Shortly thereafter, they moved to the new town at the foot of the Soutpansberg Mountains, Schoemansdal. Here Albasini established himself on the farm “Goedewensch” which proved to be a very prosperous time him and his family. In 1858, he was appointed vice-consul of Portugal in South Africa, as well as a superintendent of the Native tribes in and around the Schoemansdal area.
His election as vice-consul made it necessary for a postal service to run from Goedewensch to Lourenço Marques every month. He remained in service as vice-consul until 1872. Ironically, after a life of relative wealth, Albasini died in poverty in 1888. He is buried on Goedewensch Farm near the Luvuvhu River where the Albasini Dam was named after him.

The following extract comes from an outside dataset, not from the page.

Simulation summary

Within DFT (r2SCAN), 3R-CuGaO2 is found to have a crystal density of 6.30 g/cm³, an energy relative to competing phases of -12 meV atom⁻¹ and a cohesion energy of 4.61 eV per atom. In experiments on it, the density is 6.034 g/cm³ (X-ray).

The increase of traders to this previously uninhabited area led to the discovery of its abundant wildlife. Professional hunters came to hunt for skins, ivory and horns while others hunted for meat and trophies.
A few kilometres from Letaba, on the S95, stands a very old leadwood tree, which has a typical Portuguese Cross carved into it. It is not certain who carved it or what the significance of it was. One possibility is that it was carved by Diocleciano Fernandes das Neves who arrived in Lourenço Marques on October 5 1855 at the age of 25, and returned to Portugal some 13 years later. During those 13 years, he traded in the interior and hunted elephant. His trade route passed through the current Kruger National Park.
It is possible that he carved the cross on his journey in 1860/ 61 en route to the Soutpansberg. Das Neves’ own records gives us a glimpse into such journeys – 150 porters were required for the trade goods, a further 68 for the camping equipment, and the group was “protected” by 17 heavily armed elephant hunters. An alternative explanation is that the cross might have been carved by one of the Portuguese soldiers who carried post for João Albasini between Lourenço Marques and Goedewensch.
However, one of the most popular accounts of the Lowveld, and area now included in the Kruger National Park is “Jock of the Bushveld”, whose author, Sir Percy Fitzpatrick immortalised the area.